Using the data beneath this instruction, retype only the lines from the one that contains "P 12.594 9.707 9.465" down to the one that contains "Mg 13.873 8.325 16.3", both included, exactly as they appear.
▬▬▬
Si 4.622 1.342 19.192
O 3.206 2.172 19.244
Si 9.657 4.179 19.578
O 4.353 12.015 19.805
O 5.625 2.137 20.197
O 0.409 6.329 20.194
O 3.7 6.723 20.161
O 7.843 8.815 20.206
O 0.766 2.03 20.358
O 8.383 4.643 20.431
O 10.748 3.456 20.491
H 2.143 11.012 20.578
O 6.058 5.718 20.811
Si 3.474 11.392 21.04
O 10.597 0.895 21.11
O 8.007 1.476 21.074
Si 11.54 2.227 21.136
H 2.394 7.991 21.09
O 8.733 11.149 21.106
Si 4.698 6.365 21.4
Si 6.556 2.031 21.51
Si 7.261 4.925 21.53
Si 8.13 9.706 21.522
Si 9.123 0.446 21.626
Si 0.544 6.942 21.671
O 4.212 10.103 21.687
O 1.719 8.042 21.776
O 6.732 3.515 22.134
O 11.324 7.643 22.076
O 3.354 0.355 22.198
O 5.077 7.704 22.216
O 4.004 5.252 22.346
O 6.733 9.836 22.316
O 9.203 9.047 22.519
O 5.872 1.073 22.638
O 0.798 5.673 22.647
Si 5.247 9.267 22.588
O 11.794 2.662 22.68
O 7.776 5.838 22.77
O 9.044 0.514 23.247
Si 4.344 1.133 23.202
O 3.907 2.684 23.18
O 9.982 4.587 23.193
Si 10.39 8.241 23.231
Si 3.884 4.231 23.592
Si 11.013 3.51 23.819
Si 8.958 5.652 23.859
O 9.727 7.047 24.115
Si 1.084 5.298 24.181
O 11.286 9.153 24.235
O 4.995 9.439 24.192
O 2.466 4.496 24.31
O 11.308 0.233 24.457
Si 9.855 0.928 24.571
O 4.251 0.448 24.677
O 10.103 2.517 24.711
O -0.083 4.306 24.725
O 5.051 4.509 24.69
O 1.135 6.658 25.039
O 1.703 11.991 24.963
O 4.806 7.056 25.128
O 8.397 5.103 25.265
Si 5.439 8.509 25.447
O 7.066 8.494 25.605
Si 0.227 12.158 25.607
Si 11.182 9.38 25.844
Si 3.094 12.275 25.756
O 9.07 0.449 25.88
Si 4.95 5.625 25.859
O 9.591 9.428 26.112
O -0.24 10.755 26.307
Si 1.121 7.375 26.483
O 2.266 8.521 26.498
O 0.321 1.321 26.562
O 11.869 8.138 26.645
Si 8.071 9.268 26.623
O 2.917 1.394 26.727
Si 7.754 5.082 26.74
O 6.288 5.758 26.745
O 3.315 11.005 26.728
O 3.683 5.263 26.775
O 7.457 10.759 26.807
O 4.822 8.974 26.877
O 7.455 3.563 27.191
Si 8.283 12.102 27.172
Si 3.327 9.478 27.255
Si 1.565 1.929 27.455
O 1.758 3.551 27.61
O 1.388 6.21 27.598
O 7.275 1.045 27.743
Si 2.482 5.009 27.816
O 8.736 5.887 27.753
O 8.159 8.478 28.029
Si 7.285 2.52 28.405
O 9.324 11.735 28.355
Si 8.735 7.158 28.796
O 3.019 9.381 28.843
O 1.276 1.214 28.882
H -0.162 4.279 29.144
O 5.892 2.607 29.242
H 6.029 10.488 29.199
O 8.561 2.799 29.35
O 3.162 5.152 29.281
O 10.266 7.433 29.323

Relaxed structures: Ti8Si5Ge3

Hydrostatic pressure was applied to Ti8Si5Ge3. The atoms and the lattice relaxed at each pressure.

Ti8Si5Ge3 (Cm), unstable to distortion according to a learned potential, relaxed in revTPSS (VASP):
{"group": "Cm", "cell": {"a": 9.831, "b": 7.785, "c": 6.558, "beta": 107.0}, "sites": [["Ge", "2a", 0.3342, 0.5, 0.7344], ["Ge", "4b", 0.029, 0.2272, 0.745], ["Si", "2a", 0.2089, 0.5, 0.2731], ["Si", "2a", 0.2148, 0, 0.7762], ["Si", "2a", 0.3413, 0, 0.2278], ["Si", "4b", 0.0269, 0.2773, 0.2459], ["Ti", "2a", 0.0696, 0.5, 0.5607], ["Ti", "2a", 0.0743, 0, 0.0738], ["Ti", "2a", 0.4769, 0.5, 0.4245], ["Ti", "2a", 0.478, 0, 0.932], ["Ti", "4b", 0.2728, 0.2025, 0.4957], ["Ti", "4b", 0.2753, 0.2933, 0.0121]]}

Ti8Si5Ge3 (Cm), at 2 GPa, relaxed in PBE (VASP):
{"group": "Cm", "cell": {"a": 9.906, "b": 7.802, "c": 6.622, "beta": 107.33}, "sites": [["Ge", "2a", 0.334, 0.5, 0.7369], ["Ge", "4b", 0.0291, 0.2279, 0.7448], ["Si", "2a", 0.2092, 0.5, 0.2711], ["Si", "2a", 0.2147, 0, 0.7738], ["Si", "2a", 0.341, 0, 0.2303], ["Si", "4b", 0.0272, 0.2765, 0.2456], ["Ti", "2a", 0.0699, 0.5, 0.5585], ["Ti", "2a", 0.0747, 0, 0.0733], ["Ti", "2a", 0.4768, 0.5, 0.4249], ["Ti", "2a", 0.4773, 0, 0.9336], ["Ti", "4b", 0.2726, 0.2032, 0.4954], ["Ti", "4b", 0.2755, 0.2921, 0.013]]}

Ti8Si5Ge3 (Cm), at 2 GPa, relaxed in revTPSS (VASP):
{"group": "Cm", "cell": {"a": 9.781, "b": 7.761, "c": 6.521, "beta": 106.9}, "sites": [["Ge", "2a", 0.3341, 0.5, 0.7337], ["Ge", "4b", 0.029, 0.227, 0.745], ["Si", "2a", 0.2091, 0.5, 0.2737], ["Si", "2a", 0.215, 0, 0.7769], ["Si", "2a", 0.3411, 0, 0.227], ["Si", "4b", 0.0269, 0.2774, 0.246], ["Ti", "2a", 0.0692, 0.5, 0.5611], ["Ti", "2a", 0.0739, 0, 0.074], ["Ti", "2a", 0.4771, 0.5, 0.4243], ["Ti", "2a", 0.4783, 0, 0.9316], ["Ti", "4b", 0.2729, 0.2022, 0.4958], ["Ti", "4b", 0.2753, 0.2937, 0.012]]}

Ti8Si5Ge3 (Cm), at 4 GPa, relaxed in PBE (VASP):
{"group": "Cm", "cell": {"a": 9.852, "b": 7.776, "c": 6.581, "beta": 107.2}, "sites": [["Ge", "2a", 0.3339, 0.5, 0.7359], ["Ge", "4b", 0.0291, 0.2276, 0.7448], ["Si", "2a", 0.2093, 0.5, 0.2719], ["Si", "2a", 0.2149, 0, 0.7748], ["Si", "2a", 0.3409, 0, 0.2293], ["Si", "4b", 0.0271, 0.2767, 0.2457], ["Ti", "2a", 0.0695, 0.5, 0.559], ["Ti", "2a", 0.0744, 0, 0.0735], ["Ti", "2a", 0.4769, 0.5, 0.4247], ["Ti", "2a", 0.4777, 0, 0.9331], ["Ti", "4b", 0.2726, 0.2028, 0.4955], ["Ti", "4b", 0.2754, 0.2926, 0.0129]]}

Ti8Si5Ge3 (Cm), at 4 GPa, relaxed in revTPSS (VASP):
{"group": "Cm", "cell": {"a": 9.733, "b": 7.738, "c": 6.486, "beta": 106.79}, "sites": [["Ge", "2a", 0.3339, 0.5, 0.7329], ["Ge", "4b", 0.029, 0.2268, 0.7451], ["Si", "2a", 0.2092, 0.5, 0.2744], ["Si", "2a", 0.2152, 0, 0.7777], ["Si", "2a", 0.3409, 0, 0.2261], ["Si", "4b", 0.0269, 0.2775, 0.2461], ["Ti", "2a", 0.0688, 0.5, 0.5615], ["Ti", "2a", 0.0736, 0, 0.0741], ["Ti", "2a", 0.4773, 0.5, 0.4242], ["Ti", "2a", 0.4787, 0, 0.9313], ["Ti", "4b", 0.273, 0.2019, 0.4959], ["Ti", "4b", 0.2753, 0.294, 0.0118]]}

Ti8Si5Ge3 (Cm), at 8 GPa, relaxed in PBE (VASP):
{"group": "Cm", "cell": {"a": 9.752, "b": 7.73, "c": 6.508, "beta": 106.96}, "sites": [["Ge", "2a", 0.3337, 0.5, 0.7343], ["Ge", "4b", 0.0291, 0.2271, 0.7449], ["Si", "2a", 0.2095, 0.5, 0.2734], ["Si", "2a", 0.2152, 0, 0.7765], ["Si", "2a", 0.3406, 0, 0.2275], ["Si", "4b", 0.0271, 0.277, 0.2458], ["Ti", "2a", 0.0688, 0.5, 0.5599], ["Ti", "2a", 0.0738, 0, 0.0739], ["Ti", "2a", 0.4773, 0.5, 0.4242], ["Ti", "2a", 0.4784, 0, 0.9323], ["Ti", "4b", 0.2727, 0.2022, 0.4957], ["Ti", "4b", 0.2754, 0.2933, 0.0126]]}

Ti8Si5Ge3 (Cm), at 8 GPa, relaxed in revTPSS (VASP):
{"group": "Cm", "cell": {"a": 9.647, "b": 7.694, "c": 6.425, "beta": 106.62}, "sites": [["Ge", "2a", 0.3336, 0.5, 0.7316], ["Ge", "4b", 0.0291, 0.2265, 0.7451], ["Si", "2a", 0.2096, 0.5, 0.2757], ["Si", "2a", 0.2157, 0, 0.779], ["Si", "2a", 0.3405, 0, 0.2248], ["Si", "4b", 0.0269, 0.2777, 0.2461], ["Ti", "2a", 0.0681, 0.5, 0.5619], ["Ti", "2a", 0.073, 0, 0.0743], ["Ti", "2a", 0.4778, 0.5, 0.4239], ["Ti", "2a", 0.4794, 0, 0.9309], ["Ti", "4b", 0.2729, 0.2014, 0.4961], ["Ti", "4b", 0.2752, 0.2946, 0.0117]]}

Relaxed point defects in Ga3MgGeP5 (I-42d)

Each is one defect in a periodic cell, named by the atoms that it adds and removes. Nearby atoms may have rearranged, and its site needn't be the most stable one. Unless it was free, the lattice is the bulk crystal's, which may come from another functional.

Mg in place of one P atom (Ga48Ge16Mg17P79, charge -2, atomic moments summing to 0.5 μB), loosely relaxed in r2SCAN:
160
Lattice="11.0938 0 0 5.5469 11.0938 0 2.7735 -2.7735 27.2256" pbc="T T T"
Ga 11.081 0.007 0.03
Ga 2.752 2.76 0.039
Ga 8.266 2.769 0.042
Ga 5.508 5.502 0.032
Ga 11.072 5.55 0.025
Ga 8.298 8.304 0.007
Ga 13.835 8.309 0.006
P 9.603 4.235 1.332
P 6.994 6.815 1.31
P 12.559 6.83 1.335
P 9.621 9.778 1.295
P 15.123 9.804 1.313
P 1.463 1.28 1.362
P 6.894 1.332 1.357
P 4.046 4.216 1.38
Mg 5.476 8.265 2.639
Ge 8.251 0.018 2.722
Mg 11.13 2.836 2.728
Mg 11.089 8.319 2.669
Ge 2.805 -0.038 2.776
Ge 8.293 5.531 2.77
Ge 13.778 5.469 2.838
Mg 5.381 2.716 2.872
P 9.603 1.362 4.026
P 6.981 9.636 4.008
P 6.957 4.188 4.139
P 4.094 6.856 4.118
P 9.636 6.914 4.094
P 12.528 9.739 4.113
P 3.868 1.332 4.333
P 12.577 4.1 4.264
Ga 11.242 0.133 5.177
Ga 5.53 0.011 5.397
Ga 11.11 5.542 5.352
Ga 8.344 2.787 5.479
Ga 5.504 5.509 5.499
Ga 8.338 8.342 5.478
Ga 13.857 8.286 5.461
Ga 1.948 1.851 6.104
P 15.349 9.756 6.693
P 6.89 1.411 6.787
P 4.163 4.075 6.759
P 9.745 4.245 6.775
P 12.474 6.891 6.8
P 6.897 6.965 6.784
P 9.862 9.653 6.793
Mg 11.469 0.345 7.775
Ga 2.986 0.153 7.935
Ga 11.373 2.98 7.914
Ga 8.358 0.052 8.065
Ga 5.577 2.871 8.147
Ga 13.998 5.536 8.071
Ga 8.337 5.595 8.106
Ga 5.593 8.367 8.142
Ga 11.179 8.298 8.157
P 9.776 1.541 9.367
P 7.112 9.75 9.422
P 4.225 1.467 9.512
P 7.059 4.141 9.491
P 12.617 4.232 9.51
P 9.687 6.998 9.486
P 15.261 7.028 9.47
P 12.594 9.707 9.465
Ge 13.917 2.799 10.809
Ge 13.918 8.358 10.83
Mg 5.6 0.007 10.93
Mg 11.124 0.037 10.887
Ge 8.363 2.769 10.855
Mg 5.585 5.557 10.89
Mg 11.111 5.569 10.927
Ge 8.336 8.323 10.856
P 7.032 1.49 12.319
P 12.596 1.497 12.26
P 4.109 4.098 12.276
P 9.657 4.087 12.3
P 7.033 7.011 12.303
P 12.598 7.054 12.273
P 9.648 9.637 12.283
P 15.207 9.668 12.278
Ga 2.788 0.019 13.592
Ga 8.341 0.026 13.618
Ga 5.549 2.786 13.616
Ga 11.131 2.788 13.601
Ga 8.335 5.54 13.62
Ga 13.891 5.566 13.591
Ga 11.118 8.339 13.601
Ga 16.661 8.339 13.597
P 12.416 -1.292 14.94
P 9.823 1.322 14.949
P 12.423 4.261 14.943
P 9.812 6.864 14.941
P 15.351 6.873 14.94
P 6.866 -1.293 14.951
P 4.245 1.314 14.954
P 6.857 4.243 14.961
Mg 8.333 2.773 16.298
Mg 13.871 2.782 16.302
Mg 8.331 8.325 16.29
Mg 13.873 8.325 16.3
Ge 5.554 0.01 16.368
Ge 11.109 0.006 16.368
Ge 5.553 5.559 16.365
Ge 11.107 5.556 16.363
P 4.201 -1.33 17.738
P 9.749 -1.328 17.74
P 6.901 1.344 17.744
P 12.449 1.343 17.747
P 9.749 4.222 17.737
P 15.294 4.223 17.741
P 6.9 6.894 17.74
P 12.447 6.891 17.746
Ga 8.318 0.002 19.104
Ga 13.868 0.002 19.102
Ga 5.546 2.781 19.052
Ga 11.091 2.778 19.051
Ga 13.865 5.549 19.104
Ga 8.318 5.552 19.1
Ga 11.091 8.324 19.053
Ga 16.64 8.326 19.052
P 6.929 -1.43 20.426
P 12.478 -1.43 20.425
P 4.155 1.436 20.422
P 9.701 1.436 20.422
P 6.932 4.12 20.423
P 12.479 4.113 20.425
P 9.703 6.98 20.423
P 15.252 6.98 20.421
Ga 5.532 -0.001 21.746
Ga 11.084 0 21.743
Ga 11.087 5.544 21.742
Ga 16.634 5.547 21.747
Ga 8.311 2.771 21.796
Ga 13.859 2.768 21.801
Ga 8.312 8.317 21.797
Ga 13.861 8.317 21.792
P 4.1 -1.332 23.109
P 9.659 -1.337 23.1
P 6.957 1.333 23.101
P 12.504 1.33 23.109
P 9.659 4.211 23.104
P 15.207 4.211 23.106
P 6.967 6.873 23.109
P 12.508 6.879 23.1
Ge 8.301 -0.008 24.473
Ge 13.844 -0.001 24.497
Ge 8.306 5.532 24.491
Ge 13.852 5.545 24.478
Mg 11.067 8.309 24.542
Mg 16.635 8.32 24.545
Mg 5.526 2.762 24.556
Mg 11.072 2.764 24.553
P 6.979 -1.305 25.88
P 12.532 -1.308 25.921
P 9.595 1.298 25.895
P 15.152 1.301 25.915
P 6.997 4.223 25.91
P 12.547 4.231 25.89
P 9.6 6.851 25.906
P 15.156 6.859 25.886
Ga 8.287 -2.769 27.208

Mg in place of one Ga atom (Ga47Ge16Mg17P80, charge -1), relaxed in r2SCAN:
160
Lattice="11.0938 0 0 5.5469 11.0938 0 2.7735 -2.7735 27.2256" pbc="T T T"
Ga 2.774 2.771 0.036
Ga 8.324 8.322 0.001
Ga 13.862 8.316 0
P 7.019 1.303 1.326
P 4.092 4.247 1.347
P 9.623 4.243 1.326
P 7.013 6.847 1.329
P 12.562 6.847 1.34
P 9.623 9.793 1.34
P 15.174 9.791 1.327
P 1.454 1.298 1.35
Ge 8.322 -0.001 2.748
Mg 5.556 2.768 2.686
Mg 11.085 2.779 2.688
Ge 8.32 5.545 2.749
Mg 5.546 8.32 2.678
Mg 11.093 8.321 2.684
Ge 2.769 -0.002 2.761
Ge 13.872 5.548 2.758
P 9.652 1.35 4.128
P 4.108 1.351 4.127
P 6.99 4.193 4.128
P 12.537 4.194 4.128
P 4.108 6.902 4.13
P 9.653 6.898 4.126
P 6.986 9.736 4.13
P 12.536 9.742 4.125
Ga 5.549 -0.001 5.431
Ga 11.094 -0.001 5.432
Ga 5.55 5.547 5.43
Ga 11.095 5.547 5.43
Ga 2.777 2.772 5.491
Ga 8.323 2.772 5.491
Ga 8.322 8.317 5.492
Ga 13.869 8.322 5.491
P 6.885 1.386 6.808
P 12.434 1.384 6.806
P 4.211 4.162 6.807
P 9.758 4.16 6.808
P 6.887 6.931 6.81
P 12.433 6.933 6.807
P 9.757 9.707 6.807
P 15.301 9.709 6.809
Ga 2.773 -0.002 8.121
Ga 8.319 0 8.122
Ga 8.322 5.544 8.123
Ga 13.868 5.546 8.121
Ga 5.547 2.774 8.179
Ga 11.095 2.771 8.178
Ga 5.547 8.32 8.178
Ga 11.095 8.319 8.179
P 4.105 1.423 9.486
P 9.653 1.422 9.487
P 6.986 4.125 9.489
P 12.532 4.126 9.486
P 9.653 6.97 9.487
P 15.2 6.97 9.486
P 6.985 9.672 9.488
P 12.533 9.671 9.488
Mg 5.545 0.002 10.922
Mg 11.093 0.001 10.927
Ge 8.321 2.774 10.855
Ge 13.865 2.774 10.853
Mg 5.545 5.548 10.926
Mg 11.093 5.548 10.926
Ge 8.318 8.32 10.853
Ge 13.868 8.321 10.853
P 7.016 1.467 12.275
P 12.558 1.474 12.28
P 4.078 4.076 12.277
P 9.626 4.077 12.281
P 7.014 7.017 12.28
P 12.562 7.018 12.276
P 9.624 9.627 12.274
P 15.176 9.623 12.28
Ga 2.769 0 13.609
Ga 8.324 0.002 13.611
Ga 5.545 2.767 13.604
Ga 11.093 2.776 13.617
Ga 8.321 5.548 13.614
Ga 13.867 5.548 13.612
Ga 11.095 8.327 13.604
Ga 16.642 8.319 13.615
P 6.854 -1.303 14.929
P 12.393 -1.301 14.938
P 4.24 1.303 14.929
P 9.794 1.303 14.939
P 6.848 4.233 14.928
P 12.397 4.246 14.937
P 15.338 6.85 14.937
P 9.791 6.864 14.929
Mg 8.326 2.776 16.299
Mg 13.858 2.765 16.301
Mg 8.313 8.321 16.301
Mg 13.877 8.331 16.301
Ge 5.548 0.001 16.356
Ge 11.094 0.002 16.38
Ge 5.545 5.532 16.362
Ge 11.097 5.566 16.361
P 4.207 -1.335 17.714
P 9.741 -1.324 17.742
P 6.886 1.339 17.713
P 12.444 1.33 17.743
P 9.749 4.234 17.713
P 15.278 4.212 17.729
P 6.889 6.866 17.716
P 12.455 6.887 17.73
Ga 5.54 2.776 19.041
Ga 11.07 2.783 19.035
Ga 11.097 8.32 19.043
Ga 16.658 8.317 19.037
Ga 8.305 0.029 19.099
Ga 13.878 -0.026 19.099
Ga 8.319 5.549 19.099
▬▬▬
▸ Response
P 12.594 9.707 9.465
Ge 13.917 2.799 10.809
Ge 13.918 8.358 10.83
Mg 5.6 0.007 10.93
Mg 11.124 0.037 10.887
Ge 8.363 2.769 10.855
Mg 5.585 5.557 10.89
Mg 11.111 5.569 10.927
Ge 8.336 8.323 10.856
P 7.032 1.49 12.319
P 12.596 1.497 12.26
P 4.109 4.098 12.276
P 9.657 4.087 12.3
P 7.033 7.011 12.303
P 12.598 7.054 12.273
P 9.648 9.637 12.283
P 15.207 9.668 12.278
Ga 2.788 0.019 13.592
Ga 8.341 0.026 13.618
Ga 5.549 2.786 13.616
Ga 11.131 2.788 13.601
Ga 8.335 5.54 13.62
Ga 13.891 5.566 13.591
Ga 11.118 8.339 13.601
Ga 16.661 8.339 13.597
P 12.416 -1.292 14.94
P 9.823 1.322 14.949
P 12.423 4.261 14.943
P 9.812 6.864 14.941
P 15.351 6.873 14.94
P 6.866 -1.293 14.951
P 4.245 1.314 14.954
P 6.857 4.243 14.961
Mg 8.333 2.773 16.298
Mg 13.871 2.782 16.302
Mg 8.331 8.325 16.29
Mg 13.873 8.325 16.3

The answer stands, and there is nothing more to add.